We have thus far been unable to reproduce the following application
behavior when running outside of gdb running inside emacs.  Therefore, I
am starting with this list for suggestions on how to proceed.



The high level description of the problem is this:  At times, when
running an application that (a) opens many sockets (b) receives
relatively high rates of traffic on those sockets (c) eventually has
many threads running [50+] and (d) mallocs several large blocks of
memory, some up to 500M or 1G ... the application will "hang" for long
periods inside memset(0) of one of those memory blocks.  It is not clear
that (a-c) are relevant, since the behavior is often exhibited in an
initialization thread ahead of starting the sockets.
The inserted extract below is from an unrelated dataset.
potential PET-MAD chose each cell's endings and arrangement. Our DFT code then relaxed all but the semiconductor's middle in r²SCAN (PAW, 480 eV). A barrier joins r²SCAN's Fermi level to the bulk's HSE06 band edges through the electrostatic potential in that middle, with spin–orbit coupling in the valence edge. It and the interface energy are means of the cell's two interfaces. The interface energy is against the bulk semiconductor and the strained contact, whose strain energy is the learned potential's, at the chemical potentials given, which are in the middle of any range that is left free, and against the pure element for any added atoms. That with no reservoir has each cell at the potentials that favour it least, of those that the two crystals allow. A relaxation has settled once its forces are under 0.12 eV/Å and the next step promises under 0.03 eV, or once they are under 0.35 eV/Å and two steps have gained under 0.03 eV.", "check_against_measurements": {"summary": "The calculated electron barriers were compared with 84 published values, for cleanly laid metals and a few silicides on 16 semiconductors, and their difference between two semiconductors under one contact was 0.42 eV off (root mean square), or 0.38 eV without two partly finished cases. Diamond, SiC, GaN and ZnO were then set aside, as their barriers had been 0.6 to 1.2 eV off in separate checks of changing the contact, and on the other eleven it was 0.30 eV off, against 0.58 eV for predicting none, with barriers that were 0.16 eV too low on average, and nearly 0.4 eV on ZnS, ZnTe and CdTe. The difference between two contacts on one III–V crystal was worse than predicting none, and so was that between two nitrides or other such compounds on Si or Ge. On Ge, counting a later comparison, six of the seven contacts that were calculated under 0.35 eV measure 0.49 to 0.60. The ordered alloys, InAs, GaSb, AlSb, AlP, BP, BAs, BeTe, CdSe, the polar faces of CdS, compound contacts on any of these but Si and Ge, hole barriers, interface energies and the effect of changing the face are unchecked.", "properties": {"electron barrier": {"bar": "missed, with an error in a change of 0.42 eV, against a bar of 0.40 and 1.50 for predicting no change, once two partly finished cases are counted", "least_change_taken_as_resolved": "0.45 eV"}}, "failed": {"a barrier's change between two contacts on one III–V crystal": "an error in a change of 0.22 eV, against a bar of 0.40 and 0.17 for predicting no change", "a barrier's change between two nitrides or other such compounds on Si or Ge": "an error in a change of 0.36 eV, against a bar of 0.40 and 0.26 for predicting no change"}}, "notes": ["every interface is clean and at 0 K; the search lets the outer 3 to 4 Å of each crystal mix, which for a reactive metal can take up most or all of the contact, as that may be only 11 Å thick", "the search is short and can miss the lowest arrangement, and the barriers have no image lowering or band bending", "the k-mesh is shifted to leave out the zone's centre, so states at a band's very edge aren't sampled; a negative barrier means that the Fermi level lies in the band, and its size is rough", "VASP supplied the band edges' small steps from the k-mesh to the true extrema, and the spin–orbit shift"], "caution": "Some of these results are doubtful; see the notes after them.", "electron_barrier_eV": 0.03, "hole_barrier_eV": 2.22, "hse06_band_gap_eV": 2.26, "interface_energy_J_per_m2": -1.77, "interface_energy_with_no_reservoir_J_per_m2": -1.05, "values_are": "means over the cells", "cells_without_a_result": 0, "barrier_standard_error_eV": 0.1, "barrier_standard_error_is": "from the 0.14 eV by which such a contact's cells usually scatter", "chemical_potentials_against_the_elements_eV": {"Al": -0.75, "P": -0.75, "Ca": 0.0}, "cells": [{"contact_face": "(100)", "contact_strains_percent": [-1.7, -1.7], "area_angstrom2": 59.9, "formula": "Al36Ca19P44", "electron_barrier_eV": -0.03, "hole_barrier_eV": 2.29, "interface_energy_J_per_m2": -1.95, "rough_electron_barriers_at_the_semiconductors_upper_and_lower_faces_from_the_field_in_its_middle_eV": [-0.16, 0.09], "k_mesh": [4, 4, 1], 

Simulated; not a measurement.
{"formula": "Tl2CeP2S7", "space_group": "P2_1/c", "property": "relaxed structure and ground state", "method": {"name": "RPBE", "program": "dft", "in_general": "The crystal is relaxed with density functional theory in a plane-wave PAW code, using RPBE, a GGA functional, with spin. DFT starts from a learned potential's guess (PET-MAD or PET-OMat) where that lies near the starting structure, and from the starting structure too where the guess goes far. A few collinear magnetic orders are tried wherever a moment survives, and the relaxation keeps the starting symmetry unless such an order lowers it. All this is at 0 K, for perfectly ordered crystals, without zero-point energy, spin–orbit coupling, a Hubbard U or long-range dispersion forces.", "caveats": ["Spin–orbit coupling, which is left out, may narrow or close this gap. In our tests on 202 insulators with thallium, pooled over methods from PBE and r²SCAN to hybrids and G₀W₀, it took 0.15 eV off the gap in the median, and up to 1.0."]}, "notes": ["Ce's 4f electrons are in the valence. Functionals often place such levels poorly, and we haven't tested RPBE on them."], "caution": "Some of these results are doubtful; see the notes after them.", "values": {"volume_Å3_per_atom": 31.97, "density_g_per_cm3": 3.61, "formation_energy_eV_per_atom": -0.749, "band_gap_eV": 0.32, "least_direct_gap_eV": 0.32, "magnetic_order": "ferromagnetic", "net_spin_moment_μB_per_formula_unit": 1.0, "largest_atomic_spin_moment_μB": 0.98}, "structure": {"cell": {"a": 10.266, "b": 6.938, "c": 23.264, "beta": 112.15}, "sites": [["Tl", "4e", 0.2117, 0.0258, 0.3314], ["Tl", "4e", 0.2303, 0.5334, 0.5018], ["Ce", "4e", 0.3428, 0.0305, 0.6626], ["P", "4e", 0.0074, -0.0021, 0.4518], ["P", "4e", 0.4497, 0.5157, 0.329], ["S", "4e", 0.0899, 0.2514, 0.591], ["S", "4e", 0.1073, 0.7284, 0.0965], ["S", "4e", 0.2467, -0.0005, 0.7655], ["S", "4e", 0.2158, 0.0088, 0.4684], ["S", "4e", 0.4163, 0.0614, 0.2181], ["S", "4e", 0.4804, 0.7453, 0.3896], ["S", "4e", 0.5001, 0.2344, 0.8822]], "relaxed_in": "RPBE", "starting_structure": "a measured one from the Crystallography Open Database", "before_relaxation": {"space_group": "P2_1/c", "cell": {"a": 9.27, "b": 6.675, "c": 20.486, "beta": 108.41}, "sites": [["Tl", "4e", 0.1752, 0.008, 0.313], ["Tl", "4e", 0.2458, 0.5123, 0.4899], ["Ce", "4e", 0.3383, 0.0226, 0.6518], ["P", "4e", 0.0329, 0.0063, 0.4533], ["P", "4e", 0.4324, 0.5118, 0.3349], ["S", "4e", 0.0519, 0.2447, 0.6005], ["S", "4e", 0.0733, 0.7485, 0.0998], ["S", "4e", 0.2194, 0.0004, 0.7659], ["S", "4e", 0.2609, 0.0204, 0.4885], ["S", "4e", 0.4106, 0.0529, 0.2159], ["S", "4e", 0.4497, 0.7477, 0.3991], ["S", "4e", 0.4736, 0.238, 0.8943]]}}, "measured": ["The calculation began from the structure of COD 4000520 (McGuire et al., Chemistry of Materials, 2005, doi:10.1021/cm050412c)."], "notes_on_the_results": {"notes": ["Relaxed Tl₂CeP₂S₇: space group P2_1/c, 48 atoms in the primitive cell, 31.97 Å³ per atom, 3.61 g/cm³", "Neighbours: Tl1 has 4 S (3 at 3.17 to 3.23 and 1 at 3.71 Å) [TlS₄, all to one side, with angles of 58 to 121°; 2 more S at 3.95 to 4.02 Å]. Tl2 has 8 S at 3.35 to 3.97 Å [1 more S at 4.54 Å]. Ce has 7 S at 2.92 to 3.08 Å. P1 has 3 S (1 at 2.03, 1 at 2.05 and 1 at 2.06 Å) and 1 P at 2.30 Å. P2 has 4 S (1 at 2.05, 1 at 2.07 and 2 at 2.08 Å). S1 and S7 have 1 P at 2.06 to 2.08 Å, 1 Ce at 2.93 to 3.03 Å and 2 Tl at 3.21 to 3.53 Å. S2 and S6 have 1 P at 2.05 to 2.07 Å, 1 Ce at 2.94 to 2.97 Å and 2 Tl (1 at 3.23 to 3.36 and 1 at 3.65 to 3.97 Å). S3 has 1 P at 2.05 Å, 1 Ce at 2.92 Å and 1 Tl at 3.71 Å. S4 has 1 P at 2.03 Å and 3 Tl (1 at 3.17, 1 at 3.38 and 1 at 3.71 Å). S5 has 1 P at 2.08 Å and 2 Ce at 3.01 and 3.08 Å. The shortest Tl–P distance is 3.87 Å.", "DFT ends in this structure from a learned potential's guess, which lay near the starting structure.", "Formation energy: −0.749 eV per atom, from hcp Tl (space group P6_3/mmc), fcc Ce (space group Fm-3m), black P (space group Cmce; measured enthalpies usually start from red P or else from white P, which lies higher) and orthorhombic S₈ (space group Fddd).", "Magnetism: undecided, since the lowest states are too close to rank with confidence. One has opposed spins and no net moment, and the results here are for another, which is ferromagnetic, with a net moment of 1.00 μB per formula unit (μ₀M = 0.030 T). The moments within atomic spheres, whose radii are about 0.4 of each atom's shortest bond and so grow with it, are Ce 0.98 μB.", "This is the lowest state found from 20 collinear starts. On the structure relaxed from parallel spins, rougher runs with fewer k-points give the states these energies in meV per Ce, by the share of Ce–Ce pairs that are opposed: parallel, 0; none at 5.39 Å, none at 8.19 Å and all at 9.30 Å, 0.0; none at 5.39 Å, all at 8.19 Å and none at 9.30 Å, 0.0; none at 5.39 Å, all at 8.19 Å and all at 9.30 Å, +0.2; all at 5.39 Å, none at 8.19 Å and all at 9.30 Å, +0.3. With each relaxed and with the full k-points, the best other state lies within 0.1 meV per Ce of it. The list leaves out further states, from +0.4 up.", "Band gap (RPBE): 0.32 eV, direct, at Γ. Both edges belong to the majority spin. The valence bands are as high at the zone-boundary point k = (0.5, 0, 0), to within 0.01 eV. Spin–orbit coupling, which is left out, may narrow or close this gap. In our tests on 202 insulators with thallium, pooled over methods from PBE and r²SCAN to hybrids and G₀W₀, it took 0.15 eV off the gap in the median, and up to 1.0. Here k is in the reciprocal axes of the conventional cell."]}, "run_times": {"this_calculation": ["The learned potential PET-MAD, first guess at the structure, which DFT may not use (48 atoms): 18 s on 4 vCPUs (AMD EPYC).", "RPBE single point, 27 runs (spin-polarised): from 42 s (48 atoms, 8 k-points) to 20 min (48 atoms, 32 k-points, light settings) on 16 vCPUs, summing to 2.0 h.", "RPBE single point (48 atoms, 8 k-points, light settings): 26 s on 4 vCPUs (AMD EPYC).", "RPBE relaxation, 6 runs (spin-polarised): from 3.9 min (48 atoms, 30 k-points, 2 steps) to 50 min (48 atoms, 18 k-points, 22 steps) on 16 vCPUs, summing to 2.0 h.", "RPBE relaxation (48 atoms, 32 k-points, spin-polarised, 5 steps): 58 min on 32 vCPUs (AMD EPYC).", "RPBE relaxation, with its SCF unconverged (48 atoms, 32 k-points, spin-polarised): 17 min on 16 vCPUs (AMD EPYC).", "RPBE single point, with its SCF unconverged (48 atoms, 36 k-points, spin-polarised, light settings): 7.0 min on 16 vCPUs (AMD EPYC).", "RPBE single point with band energies, 2 runs (48 atoms, 32 k-points, spin-polarised): 6.4 min (bands at 32 k-points) and 7.1 min (bands at 40 k-points) on 16 vCPUs (Intel Xeon).", "Together these used 105 vCPU-hours."]}}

The slow memset() happens most or more often when running gdb inside
emacs.  C-c C-c will take 30sec+ and sometimes up to several minutes to
return to the (gdb) prompt, and the machine will be generally slow for
some period of time during/after this.  We do not see evidence of
virtual memory paging but we are not certain we are looking in all the
right places -- hints appreciated.

The problem occurs both within stock gdb and within a gdb patched to
with this patch: 
http://sourceware.org/ml/gdb-patches/2010-04/msg00466.html.  The version
strings are respectively:

GNU gdb (Ubuntu/Linaro 7.2-1ubuntu11) 7.2
GNU gdb (GDB) 7.2

Invariably, if breaking via C-c C-c we end up with the program counter
*inside* memset, which causes me to suspect that some kind of overactive
page fault situation is occurring, and that this is drastically slowing
the machine.

We have seen references to problems with memset when crossing 2G
boundaries, but this is a 64bit box with 33G of ram, so I would have
thought this is not a problem.  Further, the reference seems to be to
introduce pointers mapped to userland from a driver, which is not the
case here: 
http://lists.kernelnewbies.org/pipermail/kernelnewbies/2011-February/000760.html

Another reference, which implicates MCFG ACPI table problems
(http://lists.us.dell.com/pipermail/linux-precision/2011-February/001503.html
and https://bugzilla.redhat.com/show_bug.cgi?id=581933) also seems
unrelated, as booting with pci=nommconf does not help.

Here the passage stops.